At the March 29 meeting, Smither suggested the county make up some of the difference in the two figures. If the board agreed, which they appeared to at the April 2 workshop, that means Smither’s recommendation for local funds to the schools would increase by $111,339. That still leaves the school division $102,800 to adjust for over the budget that the school board approved on March 23.
Although it was not solved at the April 2 workshop, Smither’s suggestion sparked discussion about the need to have a more formal policy in place regarding how the county and school board divide funds.
June 2021 tax rate
At the board’s March 19 budget workshop, the members had actually stated their desire to lower the tax rate right away, starting with the June 2021 tax bill. However they gave Smither over the weekend to think about whether he felt confident in the county’s ability to safely operate with a 79-cent rate both right away and in the long term.
Smither explained in a separate interview why the idea to lower the tax rate to 79 cents right away didn’t happen. He said that on Monday, March 22, the board accepted Smither’s recommendation that keeping the tax rate at 85 cents for the June 2021 tax bill was the best route forward for the county.
There were two main drivers in that decision – the impact on county staff to make such a change and the extra financial burden it would put on the long-term plans the supervisors are trying to build for the county, he said.
The brunt of the work resulting from changing the tax rate so close to when the bills are going to be sent out would have fallen on the treasurer’s office and the commissioner of the revenue’s office. Smither praised the work they do and said they probably could have powered through and gotten it done, but it would have been a heavy burden on the constitutional officers and their employees.

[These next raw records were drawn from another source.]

Relaxed structures from a DFT study of CH2 adsorbed on Al/Co-terminated CoAl(110)

They can include metastable forms and reference structures, such as a clean host or a free molecule. Learned potentials proposed many of the starting structures, and made any amorphous part.

A slab (Al32CCo32H2), relaxed in rev-vdW-DF2 with the first 32 atoms held:
67
Lattice="9.8332 0 0 -3.2777 9.2708 0 0 0 22.5" pbc="T T F"
Al 0 0 6
Co 2.458 0 6
Al 4.917 0 6
Co 7.375 0 6
Co -0.819 2.318 6
Al 1.639 2.318 6
Co 4.097 2.318 6
Al 6.555 2.318 6
Al -1.639 4.635 6
Co 0.819 4.635 6
Al 3.278 4.635 6
Co 5.736 4.635 6
Co -2.458 6.953 6
Al 0 6.953 6
Co 2.458 6.953 6
Al 4.917 6.953 6
Co 0.819 1.159 8.007
Al 3.278 1.159 8.007
Co 5.736 1.159 8.007
Al 8.194 1.159 8.007
Al 0 3.477 8.007
Co 2.458 3.477 8.007
Al 4.917 3.477 8.007
Co 7.375 3.477 8.007
Co -0.819 5.794 8.007
Al 1.639 5.794 8.007
Co 4.097 5.794 8.007
Al 6.555 5.794 8.007
Al -1.639 8.112 8.007
Co 0.819 8.112 8.007
Al 3.278 8.112 8.007
Co 5.736 8.112 8.007
Al 0.002 -0.001 10.004
Al 4.919 0.002 9.99
Co 7.366 0.007 10.005
Al 1.632 2.322 10.019
Co 4.107 2.309 10.009
Al 6.558 2.321 10.024
Co 9.008 2.317 9.999
Co 0.813 4.64 9.996
Al 3.277 4.636 10.005
Co 5.737 4.63 9.999
Al 8.191 4.631 10.016
Co -2.452 6.949 9.995
Al -0.004 6.947 10.031
Al 4.923 6.949 10.017
Co 2.444 6.97 10.021
Co -0.797 9.264 10.023
Co 0.798 1.139 11.933
Co 2.463 3.506 11.932
Co -0.834 5.776 11.947
Co 4.084 5.773 11.933
Co 5.76 8.127 11.931
Co 5.667 1.059 12.011
Co 7.371 3.474 11.952
Co 0.859 8.17 12.037
Al 3.198 1.234 12.141
Al 8.178 1.154 12.142
Al 0.008 3.46 12.132
Al 4.915 3.464 12.139
Al 1.637 5.793 12.117
Al 6.535 5.798 12.132
Al -1.642 8.11 12.118
Al 3.373 8.069 12.129
C 4.891 0.061 13.368
H 0.981 8.307 13.639
H 5.056 0.365 14.415

A slab (Al32CCo32H2), relaxed in rev-vdW-DF2 with the first 32 atoms held:
67
Lattice="9.8332 0 0 -3.2777 9.2708 0 0 0 22.5" pbc="T T F"
Al 0 0 6
Co 2.458 0 6
Al 4.917 0 6
Co 7.375 0 6
Co -0.819 2.318 6
Al 1.639 2.318 6
Co 4.097 2.318 6
Al 6.555 2.318 6
Al -1.639 4.635 6
Co 0.819 4.635 6
Al 3.278 4.635 6
Co 5.736 4.635 6
Co -2.458 6.953 6
Al 0 6.953 6
Co 2.458 6.953 6
Al 4.917 6.953 6
Co 0.819 1.159 8.007
Al 3.278 1.159 8.007
Co 5.736 1.159 8.007
Al 8.194 1.159 8.007
Al 0 3.477 8.007
Co 2.458 3.477 8.007
Al 4.917 3.477 8.007
Co 7.375 3.477 8.007
Co -0.819 5.794 8.007
Al 1.639 5.794 8.007
Co 4.097 5.794 8.007
Al 6.555 5.794 8.007
Al -1.639 8.112 8.007
Co 0.819 8.112 8.007
Al 3.278 8.112 8.007
Co 5.736 8.112 8.007
Al 4.916 0.001 10.023
Co 7.369 0.009 9.999
Al 1.651 2.309 10.018
Co 4.108 2.319 10.002
Al 6.561 2.328 10.034
Co 9.008 2.314 9.999
Al -1.631 4.63 10.02
Co 0.821 4.642 9.999
Al 3.281 4.636 10.004
Co 5.742 4.642 10.001
Al -0.008 6.945 10.035
Co 7.371 6.945 10.001
Co 2.448 6.955 9.999
Al 4.903 6.963 10.011
Al -3.278 9.268 10.004
Co -0.817 9.26 10.002
Co 0.83 1.109 11.935
Co 2.509 3.484 11.936
Co 4.083 5.778 11.925
Co 5.747 8.131 11.925
Co 5.75 1.163 11.95
Co 7.462 3.535 12.034
Co -0.846 5.693 12.035
Co 0.821 8.098 11.95
Al 3.282 1.156 12.132
Al 0.096 3.408 12.069
Al 6.495 5.837 12.102
Al 3.29 8.103 12.129
Al 8.202 1.171 12.153
Al 4.964 3.485 12.151
Al 1.63 5.783 12.153
Al -1.631 8.065 12.151
C 7.817 4.901 13.446
H 7.029 5.458 14.03
H -1.415 4.475 14.263

A slab (Al32CCo32H2), relaxed in rev-vdW-DF2 with the first 32 atoms held:
67
Lattice="9.8332 0 0 -3.2777 9.2708 0 0 0 22.5" pbc="T T F"
Al 0 0 6
Co 2.458 0 6
Al 4.917 0 6
Co 7.375 0 6
Co -0.819 2.318 6
Al 1.639 2.318 6
Co 4.097 2.318 6
Al 6.555 2.318 6
Al -1.639 4.635 6
Co 0.819 4.635 6
Al 3.278 4.635 6
Co 5.736 4.635 6
Co -2.458 6.953 6
Al 0 6.953 6
Co 2.458 6.953 6
Al 4.917 6.953 6
Co 0.819 1.159 8.007
Al 3.278 1.159 8.007
Co 5.736 1.159 8.007
Al 8.194 1.159 8.007
Al 0 3.477 8.007
Co 2.458 3.477 8.007
Al 4.917 3.477 8.007
Co 7.375 3.477 8.007
Co -0.819 5.794 8.007
Al 1.639 5.794 8.007
Co 4.097 5.794 8.007
Al 6.555 5.794 8.007
Al -1.639 8.112 8.007
Co 0.819 8.112 8.007
Al 3.278 8.112 8.007
Co 5.736 8.112 8.007
Al 0.001 -0.001 10.005
Al 4.918 0.003 9.989
Co 7.365 0.007 10.007
Al 1.633 2.322 10.018
Co 4.107 2.311 10.007
Al 6.558 2.321 10.024
Co 9.008 2.317 9.999
Co 0.813 4.64 9.995
Al 3.277 4.636 10.005
Co 5.737 4.63 9.999
Al 8.191 4.631 10.016
Co -2.452 6.948 9.996
Al -0.004 6.947 10.031
Al 4.923 6.948 10.018
Co 2.443 6.971 10.022
Co -0.798 9.263 10.022
Co 0.801 1.139 11.933
Co 2.464 3.505 11.932
Co -0.833 5.775 11.947
Co 4.085 5.77 11.933
Co 5.761 8.127 11.932
Co 5.666 1.06 12.011
Co 7.372 3.473 11.952
Co 0.86 8.169 12.037
Al 3.203 1.234 12.135
Al 8.181 1.153 12.141
Al 0.009 3.459 12.132
Al 4.916 3.462 12.141
Al 1.637 5.791 12.117
Al 6.536 5.797 12.132
Al -1.641 8.11 12.117
Al 3.373 8.066 12.134
C 4.937 0.026 13.369
H 0.963 8.312 13.638
H 5.134 0.305 14.417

“The logistics of getting a tax rate for June lowered were significant, and I am sure the commissioner (of the revenue) and the treasurer could have done a good job of trying to make all those pieces come together, but it would have been a challenge,” he said. “Just setting the rate is one thing, but then you would have a series of refunds back for people who have paid their taxes in advance. A lot of people pay both halves at one time.”
Additionally, in the board’s efforts to get the lowest real estate possible for the next decade, they want to lower the rate to 79 cents and keep it there for the foreseeable future. They had to weigh the victory of lowering the tax rate for one extra tax bill against accomplishing their long-term plans, Smither said.
The six-cent difference between lowering the real estate tax from 85 cents to any lower amount represents an estimated $371,000 per penny on the tax rate. By keeping the higher rate and putting those funds toward the board’s long-term goals, they have more cushion moving forward if unforeseen circumstances bring unplanned expenses, Smither said.
The 79-cent real estate tax rate that the board approved on March 29 will go into effect for the short fiscal year that begins July 1, 2021, and is accounted for in the November 2021 tax bill. It will then continue to be in effect in the calendar year 2022 that follows. The board made the decision earlier this year to take the county back from a fiscal year billing cycle to a calendar year billing cycle.
According to current county ordinance, the supervisors adopt a tax rate in the spring that will be effective for the November bill of that year and the June bill of the following year, Charla Schubert, director of finance, had previously explained. The county made the decision to move to fiscal year billing in 2014 and is one of only five localities in the state that operates this way.
The board is expected to adopt an ordinance change in April or May moving Powhatan back to a calendar year billing cycle, which means the supervisors will vote on a rate each spring that will be effective for the June and November of that calendar year, Schubert said.